» What the task asks
According to the text on array exclusion, what is the worst case time complexity if the arrays are ordered?

Study text Start Marker

If your arrays aren't sorted, the worst case time complexity for an array exclusion using a intuitive solution is O(n2) (although you can boost this if you sort the arrays first), since you need to check the whole array whether an element is existent or not.

Example of worst case scenario:

array a1 = [1, 3, 4, 5, 8];
array a2 = [8, 5, 4, 3, 1];

If your arrays are ordered, then the worst case time complexity is O(n+m) (pseudo-code):

int i = 0;
for(int j = 0; i < a1.size && j < a2.size;){
    if(a1[i] == a2[j])
        ++i, ++j;  // exclude this element
    if(a1[i] < a2[j]){
         a3.push(a1[i]); // include this element
         ++i;
    }
    if(a1[i] > a2[j])
         ++j; // ignore lesser elements
}
while(i < a1.size)
     a3.push(a1[i]);

UPDATE -Wall -Wextra -pedantic C code:

#include <stdio.h>
#include <malloc.h>

/**
* The following function excludes values from an array using another arrays values.
* Note that this version won't exclude multiple values, for this you have to drop
* '++j' in line 25.
*
* \param[in] from Original sorted array
* \param[in] from_length Original array length
* \param[in] what Sorted array including the excluding values
* \param[in] what_length self describing
* \param[out] result_length the lenght of the new array - a value lesser 0 indicates an error.
*/

int* exclude(int* from, int from_length, int* what, int what_length, int* result_length){
    int i,j,k;
    int* result = (int*) malloc(sizeof(int)*from_length);
    if(result == NULL){
        *result_length = -1;
        return NULL;
    }
    for(i = j = k = 0; i < from_length && j < what_length;){
        if(from[i] == what[j])
            ++i, ++j;  /* exclude this element - to enable multiple exclusion drop '++j' 
                        4,4,5,6 /4 --> 5,6 */
        if(from[i] < what[j])
            result[k++] = from[i++];
        if(from[i] > what[j])
             ++j; /* ignore lesser elements */
    }
    while(i < from_length)
        result[k++] = from[i++];

    if( k < from_length){
        int* tmp = (int*) realloc(result,sizeof(int)*k);
        if(tmp == NULL){
            /* either error handling or returning result */
        }else{
            result = tmp;
        }
    }
    *result_length = k;
    return result;
}

int main(){
    int a[6] = {1,2,3,4,5,6};
    int b[3] = {2,4,5};
    int result_length;
    int i;
    int *c = exclude(a,6,b,3,&result_length);
    for(i = 0; i < result_length; ++i)
        printf("%i ",c[i]);
    free(c);
    return 0;
}

This will result in a worst time complexity of O(n+m) for sorted arrays and O(n log n + m log m) for non-sorted arrays (sort both, use the function provided above).

Study text End Marker
Collected data Start Marker

{"formula": "C54 TiSi2 with As substituted on Si sites at the (113) twin boundary", "case": "most stable site, one solute atom per 0.72 nm², with a the shortest axis and c the longest", "xc": "r2SCAN", "nearest Si neighbor distance of the As solute [Å]": 2.56, "nearest Ti neighbor distance of the As solute [Å]": 2.65, "Bader charge of the As solute [e]": -0.83, "Voronoi atomic volume of segregated As [Å^3]": 16.6}
{"formula": "As substituting for Si at the (211) twin boundary in C11b WSi2", "case": "energetically preferred site, 0.85 nm² of boundary area per solute atom", "xc": "r2SCAN", "nearest Si neighbor distance of the As solute [Å]": 2.65, "nearest W neighbor distance of the As solute [Å]": 2.66, "Bader charge of the As solute [e]": -0.38, "Voronoi atomic volume of segregated As [Å^3]": 15.8}
{"formula": "As substituting for Si at the Σ13 (510)[001] symmetric tilt grain boundary in diamond-cubic Si", "case": "most stable site, charge 0, one solute atom per 1.51 nm²", "xc": "r2SCAN", "remark": "a carrier is delocalized, so it depends on the cell's size", "nearest Si neighbor distance of the As solute [Å]": 2.37, "Bader charge of the As solute [e]": -1.17, "Voronoi atomic volume of segregated As [Å^3]": 21.5}
{"formula": "arsenic substituted for silicon at the coherent interface between C54-phase TiSi2(001) and oxygen-terminated alpha-quartz SiO2(0001)", "case": "most stable site, one solute atom per 0.59 nm², matched at 1:1 surface cells, rotated by 0.1°, SiO2 strained by -2.9% and -3.4%, with a the shortest axis and c the longest", "xc": "r2SCAN", "remark": "an idealized interface, with no sites tried inside the SiO2", "nearest Si neighbor distance of the As solute [Å]": 2.59, "nearest Ti neighbor distance of the As solute [Å]": 2.63, "nearest O neighbor distance of the As solute [Å]": 3.40, "Bader charge of the As solute [e]": -0.89, "Voronoi atomic volume of segregated As [Å^3]": 19.2}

Collected data End Marker

» Reply to the task
O(n+m)